Hobbie v. Unemployment Appeals Comm'n of Florida

Media for Hobbie v. Unemployment Appeals Comm'n of Florida

Audio Transcription for Opinion Announcement - February 25, 1987 in Hobbie v. Unemployment Appeals Comm'n of Florida

Audio Transcription for Oral Argument - December 10, 1986 in Hobbie v. Unemployment Appeals Comm'n of Florida

William H. Rehnquist:

We will hear argument next in No. 85-993, Paula A. Hobbie versus Unemployment Appeals Commission of Florida and Lawton and Company.

Mr. Carson, you may proceed whenever you are ready.

Walter E. Carson:

Mr.
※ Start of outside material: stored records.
Simulation summary

GGA-PBEsol predicts that GaCr<sub>3</sub> [No. 223] has a lattice parameter a of 4.535 angstrom. As measured, it has a = 4.645 Å (Cr3Si type).
r²SCAN predicts that a (110) slab of chalcopyrite MgSiAs<sub>2</sub> (10.5 Å slab) has a CBM depth below vacuum of 4.28 eV.
rigid-ion Morse (force field) gives a (100) slab of ordered Si<sub>0.5</sub>Ge<sub>0.5</sub>O<sub>2</sub> [No. 113] (4.4 Å slab) a surface formation energy of 1.19 J/m².
GGA-PBEsol predicts that the (100) surface of ZrNiGe2 [Pmn21] (7.9 Å film) has an electronic density of states near the Fermi level (within about 0.2 eV) of 0.536 states/eV per atom.
r²SCAN gives AlGaInAsSb<sub>2</sub> [No. 21] (remark: doubtful: the cell and its end members may not have kept one structure) an excess enthalpy over a mechanical mixture of F222 In<sub>2</sub>AlAsSb<sub>2</sub> and F222 Ga<sub>2</sub>AlAsSb<sub>2</sub> of 10.14 meV atom⁻¹.
GGA-PBE gives ZrSi<sub>2</sub>O<sub>6</sub> [No. 21] a lattice parameter a of 5.232 angstrom, a b-axis lattice constant of 9.968 angstrom, a length of lattice vector c of 6.050 angstrom, a ρ<sub>calc</sub> of 2.561 g/cm^3, an average nearest-neighbor distance of 1.674 angstrom and an average distance from Si to its 4 nearest neighbors of 1.639 angstrom.
GGA-PBE gives the (111) surface of bcc Fe [Im-3m] (4.1 Å film) a work function Φ of 3.90 eV. Experimentally, the (111) surface of Fe (Im-3m) has a work function of 4.81 eV (bcc, single crystal, (111) face, photoemission).
r²SCAN predicts that the point defect Cu<sub>Zn</sub> (site 1 of 5) in Zn<sub>5</sub>MgO<sub>6</sub> [No. 8] (1-in-15 replacement) has a lattice parameter a of 11.84 angstrom, a b-axis lattice constant of 3.261 angstrom, a length of lattice vector c of 7.565 angstrom, a ⟨d⟩ from the doped site to its 4 NNs of 1.976 angstrom and a volume change per atom of -0.162 %.
PBE0@PBE predicts that a (100) slab of ZnCl<sub>2</sub> [No. 33] (6.4 Å slab) has an E<sub>vac</sub> − E<sub>VBM</sub> of 8.89 eV.
LDA predicts that ordered Sc<sub>0.5</sub>Al<sub>0.5</sub>BN<sub>2</sub> [No. 6] has a harmonic mean of the directional hole effective masses of 1.697 mₑ.
PBE+D3(BJ) predicts that ordered In<sub>0.25</sub>Ga<sub>0.75</sub>Se<sub>0.5</sub>S<sub>0.5</sub> [No. 156] (remark: doubtful) has a ρ<sub>calc</sub> of 4.678 g/cm^3.
optB86b-vdW gives a sheet of Zr3SnS8 [P-3m1] (3 layers) (remark: doubtful) a work function Φ of 6.60 eV.
PBE+rVV10L predicts that a sheet of GeBi<sub>2</sub>Te<sub>4</sub> [No. 166] (2 monolayers) has a CBM depth below vacuum of 4.28 eV.
MACE-MPA-0 (machine-learned potential) predicts that a (001) slab of D1a Ni<sub>4</sub>W (7.1 Å slab) has a surface formation energy of 3.09 J/m².
GGA-PBEsol predicts that a (11-20) slab of La<sub>2</sub>CCl [No. 166] (3.8 Å slab) has a work function Φ of 2.45 eV.
GGA-PBE predicts that a (010) slab of InAl<sub>5</sub>N<sub>6</sub> [No. 12] (8.9 Å slab) (remark: doubtful: it includes the strain energy of another functional's geometry) has a surface formation energy of 3.13 J/m².
GGA-PBE gives the point defect Ir<sub>Pt</sub> (11-fold site) in Pt<sub>5</sub>SbSi [No. 123] (10% Ir substitution) an electronic density of states near the Fermi level (within about 0.4 eV) of 0.330 states/eV per atom.
HSE06@PBE predicts that a (001) slab of rutile HfO<sub>2</sub> (4.8 Å slab) has a calculated energy gap of 4.09 eV. In the lab, bulk HfO2 (P21/c) shows a band gap of 5.9 eV.
r²SCAN gives the point defect Sb<sub>Se</sub> in ordered CdSe<sub>0.5</sub>Te<sub>0.5</sub> [No. 156] (1-in-9 replacement) a ΔE<sub>sub</sub> of 2.18 eV.
PBE+D3(BJ) gives a sheet of Sn<sub>3</sub>TiSe<sub>8</sub> [No. 10] (1L) (remark: doubtful) a work function Φ of 5.88 eV.
WC gives a (010) slab of InCa<sub>2</sub> [No. 62] (8.0 Å slab) (remark: doubtful) an electronic density of states near the Fermi level (within about 0.2 eV) of 0.937 states/eV per atom.
LDA predicts that a (11-20) slab of InBSb<sub>2</sub> [No. 156] (6.1 Å slab) (remark: doubtful: it includes the strain energy of another functional's geometry) has a surface formation energy of 0.22 J/m².
GGA-PBE gives ordered TlIn<sub>0.5</sub>Ga<sub>0.5</sub>Se<sub>2</sub> [No. 121] an electron band mass of 0.39 mₑ.
GGA-PBEsol predicts that a (001) slab of NbTi<sub>2</sub>N<sub>3</sub> [No. 139] (19.2 Å slab) has a surface formation energy of 1.55 J/m².
PBE+D3(BJ) predicts that a sheet of Bi<sub>3</sub>SbSeTe<sub>5</sub> [No. 8] (2 monolayers) has a harmonic mean of the directional hole effective masses of 0.284 mₑ.
TPSS gives the point defect Sb<sub>S</sub> (site 1 of 2) in LiHS [No. 26] (1-in-8 replacement) a calculated maximum bandgap in the neighbourhood of the Fermi energy of 2.077 eV and a calculated occupied-unoccupied gap of 0.432 eV.
r²SCAN predicts that a (11-20) slab of wurtzite InP (8.4 Å slab) has a surface formation energy of 0.64 J/m². Measurements on InP (F-43m) find a surface energy of 0.86 J/m² (single crystal, (110) face, indentation bend fracture).
SevenNet-l3i5 (machine-learned potential) gives the point defect F<sub>i</sub>[0] in PbMg<sub>4</sub>P<sub>2</sub>As<sub>2</sub> [No. 123] (36-atom supercell, referenced to the pure elements) a formation energy E<sub>f</sub> of -2.28 eV.
GGA-PBEsol gives the (010) surface of MnP-type PdSi [Pnma] (8.6 Å film) an average nearest-neighbor distance of 2.386 angstrom, a film thickness t from the outermost nuclear positions of 6.662 angstrom and a separation of the closest pair of atoms of 2.350 angstrom.
GGA-PBE gives AlAgKF<sub>5</sub> [No. 47] (remark: doubtful: the cell and its end members may not have kept one structure) an excess enthalpy over a mechanical mixture of P4/mmm K<sub>2</sub>AlF<sub>5</sub> and P4/mmm Ag<sub>2</sub>AlF<sub>5</sub> of -0.852 meV atom⁻¹.
GGA-PBE gives a neutral N vacancy (next to 6 Sc) in ScInN2 [R-3m] (32-atom cell) an average outward movement of the atoms coordinating the defect site of 0.072 angstrom and a displacement d<sub>max</sub> of the most displaced host atom of 0.072 angstrom.
AM05 predicts that Au<sub>2</sub>Co<sub>2</sub>YAs<sub>2</sub> [No. 6] has a magnetization M of 0.00 μB/atom.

Chief Justice, and may it please the Court, this is not a factually complex case.

However, it is a case that will have profound effects on the free exercise rights of all Americans.

The issues to be addressed by the appellate in this case are threefold.
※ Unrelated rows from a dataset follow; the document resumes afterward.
Crystal, Symmetry, System, Functional, Remark, Result, measured
Sb₃GaSe₄Te₂, -, "neutral missing antimony atom (site 2 of 3) in a sheet, 20-atom cell, μi = μi(pure element)", PBEsol, -, energy of formation 1.35 eV, -
La₂PbSnO₆ (lanthanum lead tin oxide), No. 148, "neutral missing oxygen atom, 30-atom cell, μi = μi(pure element)", PBE, -, energy of formation 4.06 eV, -
ZnWO4, P2/c, "(001) surface, 7.5 Å film", PBE, -, EA 4.82 eV, -
Ag2InSn, P4/mmm, "neutral In vacancy, 32-atom cell", LDA, doubtful, density of states within about 0.4 eV of the Fermi energy 0.355 states/eV per atom, -
IrO2, P42/mnm, "F substituting for O, 1 in 16", PBE, -, lattice parameter along the a axis 4.561 Å; unit cell dimension c 3.199 Å; average distance from the impurity site to the 3 nearest atoms 2.104 Å; ΔV_atom/V_atom 1.179 %, -
hcp Y, P63/mmc, "(10-10) surface, 12.5 Å film", rVV10, -, density of states within about 0.2 eV of the Fermi energy 1.950 states/eV per atom, -
ScInN2, -, "(010) film, about 9 Å thick", PBE, -, E_vac − E_VBM 4.10 eV, -
YAlO3, R-3c, "(11-20) surface, 8.0 Å film", PBEsol, -, E_vac − E_VBM 6.35 eV, -
W₆MoN₇ (tungsten molybdenum nitride), No. 187, "chlorine dopant on a nitrogen site (site 2 of 4), x_Cl = 14.3%", PBEsol, -, density of states within about 0.4 eV of the Fermi energy 0.481 states/eV per atom, -
WVS4, P-6m2, "neutral V-on-W antisite, 24-atom cell", HSE06, -, net μ_spin per cell 4.135 μ_B; highest spin moment of any atom 0.994 μ_B, -
Cd₂SSe, No. 156, "antimony dopant on a sulfur site, 1 in every 9 substituted", PBE, -, net μ_spin per cell 1 μ_B; highest spin moment of any atom 0.220 μ_B, -
KH₂OBrCl₂, No. 7, -, MS2, doubtful: it includes the strain energy of another functional's geometry, enthalpy of mixing ΔH_mix from the Pc end members KH₂OBr₃ and KH₂OCl₃ -44.67 meV/atom, -
W₃VGe₂Si₆, No. 12, "gallium dopant on a silicon site (next to 1 Ge, 4 Si, 3 V and 2 W), 1 in every 18 substituted", PBEsol, -, density of states within about 0.4 eV of the Fermi energy 0.281 states/eV per atom, -
NiClBr, No. 160, -, PBE+D3(BJ), -, total magnetic moment per atom 0.67 μB/atom, -
HgMgSeTe, No. 160, "(112̄0) surface plane, 8.9 Å thick film", PBEsol, -, specific surface energy 0.27 J m⁻², -
In₄P₂AsSb, No. 111, "tellurium dopant on an antimony site, 1 in every 4 substituted", vdW-DF-cx, doubtful: it includes the strain energy of another functional's geometry, substitution energy E_sub 0.05 eV, -
Mg₅SSe₃Te, No. 44, "(100) surface plane, 8.6 Å thick film", PBE+D4, -, calculated lowest direct bandgap 2.025 eV, -
Cr₂W₂PN₃, No. 156, -, r2SCAN, doubtful: it includes the strain energy of another functional's geometry, enthalpy of mixing ΔH_mix from the P3m1 end members WCrN₂ and WCrP₂ 131.1 meV/atom, -
hafnium oxide, No. 164, "isolated sheet, layer count 2", HSE06@PBE, -, EA 2.55 eV, HfO2 (phase not stated): electron affinity = 2.7 eV
clinopyroxene magnesium metagermanate, No. 15, "(001) surface plane, 7.7 Å thick film", PBE, -, specific surface energy 1.22 J m⁻², -
WMoSe₄ (tungsten molybdenum selenide), No. 51, "isolated sheet, 1-layer", r2SCAN+D3(BJ), -, EA 3.83 eV, -
HgTeWO₆, No. 113, -, PBE, -, conduction-band effective mass 0.87 m_0, -
AgO4I, I41/a, "(001) surface, 5.8 Å film", PBEsol, -, E_vac − E_VBM 6.98 eV, -
Zn₂Cd₃S₃TeSe, No. 1, -, PBEsol, -, enthalpy of mixing ΔH_mix from the Cm end members Cd₃Zn₂S₃Se₂ and Cd₃Zn₂S₃Te₂ 2.661 meV/atom, -
Mo₄SSe₇, No. 156, "neutral selenium antisite on the molybdenum site (site 4 of 4), 36-atom supercell", r2SCAN+D3(BJ), doubtful, net μ_spin per cell 0.374 μ_B; highest spin moment of any atom 0.157 μ_B, -
Rh-Al compound RhAl₃, No. 123, "(110) surface plane, 8.1 Å thick film", LDA, -, density of states within about 0.2 eV of the Fermi energy 0.566 states/eV per atom, -
NbSn3S8, P-3m1, -, vdW-DF-C09, -, lowest optical-branch frequency at the BZ center (negative for an imaginary mode) -72.44 1/cm, -
Zn₂SSe, No. 156, "aluminum dopant on a zinc site (site 1 of 6), x_Al = 16.7%", PBEsol, -, calculated max. energy gap near EF 0.935 eV; calculated electronic gap between occupied and empty levels 0.000 eV, -
SnHf2SiO8, P2, -, HSE06@PBE, -, calculated band gap Eg 5.42 eV, -
scheelite-type lead molybdate, -, -, PBEsol, -, ω_max(Γ) of the simulation cell 860.1 1/cm, -
niobium arsenide, No. 109, "(110) surface plane, 4.9 Å thick film", PBEsol, -, specific surface energy 1.80 J m⁻², -
AlGa₃P₃As, No. 8, "(010) surface plane, 9.8 Å thick film", PBE, -, calculated lowest direct bandgap 1.346 eV, -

Computed values

Measurements on BP (F-43m) find a smallest direct gap of 4.25 eV (film, photo- and electroreflectance).
Task: estimate the GW (G0W0 from PBE) result for zinc-blende BP [F-43m].
Answer: calculated minimum vertical band gap 4.308 eV

Q: What does WC give for hexagonal BaPbH4 (barium lead hydride) [P-6m2] (constrained to the SrPbH4 lattice)?
A: The N(E) within ~0.2 eV of EF is 0.050 states/eV per atom.

Q: What does LDA give for monoclinic ordered Zr0.5Ti0.5O2 [P21] (+3% uniaxial deformation along [010], cell otherwise fixed)?
A: The mean nearest-neighbour distance is 1.992 angstrom, the smallest first-neighbour distance of zirconium is 2.041 angstrom and the distance from zirconium to the furthest atom in its first coordination sphere is 2.223 angstrom.

Experimentally, PtFe (P4/mmm) has a volume of 13.80 Å³/atom (diffraction).
Task: estimate the PBE result for cubic Pt-Fe compound PtFe [Pm-3m] (remark: not the ground state).
Answer: volume 14 Å³/atom

Measurements on unstrained Pt3In2 (P63/mmc) find a band gap of 0 eV (a metal, no gap).
Task: estimate the rev-vdW-DF2 result for hexagonal Pt-In compound Pt3In2 [P63/mmc] (-2.25% uniaxial deformation along [0001]).
Answer: calculated band gap 0.0 eV

Q: What does PET-MAD-S 1.6 (machine-learned potential) give for monoclinic HfWTi2Si4 (hafnium tungsten titanium silicide) [Pm] (-0.8% uniaxial deformation along [100])?
A: The strain energy is 0.825 meV/atom and the tension-positive uniaxial stress is -2.241 GPa.

Q: What does PBEsol give for hexagonal ScTlS2 (scandium thallium sulfide) [P63/mmc] (biaxial ε∥ = -2%, (10-10) plane) (remark: doubtful)?
A: The εs is 25.

Q: What does PBEsol give for tetragonal CeRu2Si2 (cerium ruthenium silicide) [I4/mmm] (biaxially strained by -3% in the (100) plane, cell otherwise fixed)?
A: The N(E) within ~0.2 eV of EF is 0.989 states/eV per atom, the maximum local spin moment is 0.000 Bohr magnetons, the strain energy is 34.54 meV/atom and the avg. in-plane stress (+ = tension) is -12.17 GPa.

Q: What does PBE give for monoclinic ordered ZnSe0.25Te0.375S0.375 [Pm]?
A: The volume is 24 Å³/atom.

Task: estimate the PBEsol result for triclinic Re2O4Cl5 [P1] (biaxial ε∥ = +1.5%, (001) plane) (remark: doubtful).
Answer: electron band mass 3.83 m_0

Task: estimate the PBEsol result for rock-salt CdTe [Fm-3m] (biaxially strained by +1% in the (001) plane, cell otherwise fixed).
Answer: average Fermi velocity 5.452 10⁵ m/s, strain energy 1.896 meV/atom and avg. in-plane stress (+ = tension) 1.273 GPa

Q: What does PBE give for tetragonal Ag2PdPbO4 (silver palladium lead oxide) [I-4m2] (at p = 3 GPa)?
A: The N(E) within ~0.2 eV of EF is 0.460 states/eV per atom.

Task: estimate the PBEsol result for KLaIrO4 [I4mm].
Answer: N(E) within ~0.2 eV of EF 0.541 states/eV per atom

Experiment gives AlN (P63mc) a volume of 10.43 Å³/atom (diffraction).
Q: What does PBE+D4 give for B1 AlN?
A: The volume is 8 Å³/atom.

Q: What does LDA give for orthorhombic ZrSi2O6 [C222] (biaxial ε∥ = -2.4%, (001) plane) (remark: doubtful)?
A: The hole effective mass mh* harmonically averaged over directions is 1.879 m_0.

Task: estimate the PBE result for 3C-SiC [F-43m] (+2% uniaxial deformation along [001], cell otherwise fixed).
Answer: strain energy 4.866 meV/atom and tension-positive uniaxial stress 7.548 GPa

Task: estimate the r2SCAN result for B13N2 [R-3m] (at 8 GPa).
Answer: relative volume change -2.990 %

Q: What does PBE give for monoclinic ordered Hf0.5Zr0.5O2 [P21/c] (remark: doubtful: it includes the strain energy of another functional's geometry)?
A: The formation energy from the elements is -3.5 eV/atom.

Q: What does PBEsol give for monoclinic Ti2CrN3 (titanium chromium nitride) [C2/m] ([010]–[001] shear strain: +1.5%)?
A: The N(E) within ~0.4 eV of EF is 0.460 states/eV per atom, the spin polarization near EF is -7.53 %, the maximum local spin moment is 1.498 Bohr magnetons, the strain energy is 1.162 meV/atom and the stress in shear is 2.747 GPa.

Q: What does LDA give for orthorhombic VTaSi2 (vanadium tantalum silicide) [Pmmm]?
A: The N(E) within ~0.2 eV of EF is 0.582 states/eV per atom.

Q: What does PBEsol give for orthorhombic LuAgSe2 (lutetium silver selenide) [P212121] (-1.2% uniaxial deformation along [100])?
A: The volume is 23 Å³/atom.

Q: What does PET-OMat-S (machine-learned potential) give for hexagonal ordered Ta0.5Nb0.5C [P-6m2] (biaxial ε∥ = -2.4%, (11-20) plane)?
A: The strain energy is 24.06 meV/atom and the avg. in-plane stress (+ = tension) is -13.58 GPa.

Q: What does HSE06 give for cubic PbTiO3?
A: The calculated minimum vertical band gap is 2.732 eV.

Q: What does SevenNet-0 (machine-learned potential) give for rhombohedral ordered ScTa0.5Nb0.5Se3 [R3] (biaxially strained by +3% in the (0001) plane, cell otherwise fixed)?
A: The strain energy is 15.96 meV/atom and the avg. in-plane stress (+ = tension) is 3.429 GPa.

First, this case is controlled by the Court's decisions in Sherbert, 374 US, and Thomas, 450 US, and is factually indistinguishable from those cases.

Secondly, the basis that unemployment compensation was denied to Paula Hobbie, that basis being misconduct, creates a vehicle, a mechanism, if you will, whereby the state of Florida can discriminate against individuals because of their religious beliefs.

And finally, both the free exercise clause and the establishment clause ask that the courts and the laws of this land accommodate a person's religious practices and beliefs.

Moving to the first phase of our argument, Your Honor, the case, as we indicated, is factually and legally indistinguishable from the Court's decisions in Sherbert and Thomas, and I would like to lay before the Court briefly the facts of those cases so that the Court can appreciate the similarities.

Paula Hobbie had worked for Lawton Jewelers for approximately two and one-half years.

At that time she was converted to the teachings of the Seventh Day Adventist Church.

As such she was convicted that the Sabbath, that period from sundown Friday to sundown Saturday, was a holy day and was a special day.

She reached these convictions and they were sincerely held.

She brought this information to the attention of her employer and her immediate supervisor and she worked out an accommodation, an arrangement whereby she worked for him on Sundays and in turn he worked for her on Friday evenings and during the Sabbath hours on Saturday.

This arrangement worked out.

It was, at least according to the immediate supervisor, an acceptable arrangement.

When upper management learned of this accommodation they put a stop to it immediately, gave Paula Hobbie the choice of her job or her religious beliefs.

She refused to give up her religious beliefs.

She refused to resign.

And she in fact was fired by the employer.

She applied for unemployment compensation.

The employer objected, the state agreed, and she was denied unemployment compensation for misconduct associated with her work.

She took an appeal to the Fifth District Appellate Court in Florida.

The court there affirmed the Florida Unemployment Appeals Commission decision denying her unemployment compensation, and she has brought the case here today.

There are a number of factual and legal parallels between Hobbie and this Court's decisions in Sherbert and Thomas.

Hobbie, like Sherbert and Thomas, was denied unemployment compensation by the state.

Hobbie, like Sherbert and Thomas, was asked or forced to choose between her religion and/or her work.

Hobbie, like Sherbert and Thomas, was put into a situation where work once acceptable for religious reasons became objectionable, and because of those changed conditions she was no longer able to work during that period.

And in Hobbie just as in Sherbert and Thomas the state once again has brought pressure to bear on her to modify her religious beliefs.

The holding in Sherbert and Thomas reached an important, we believe, milestone in free exercise jurisprudence.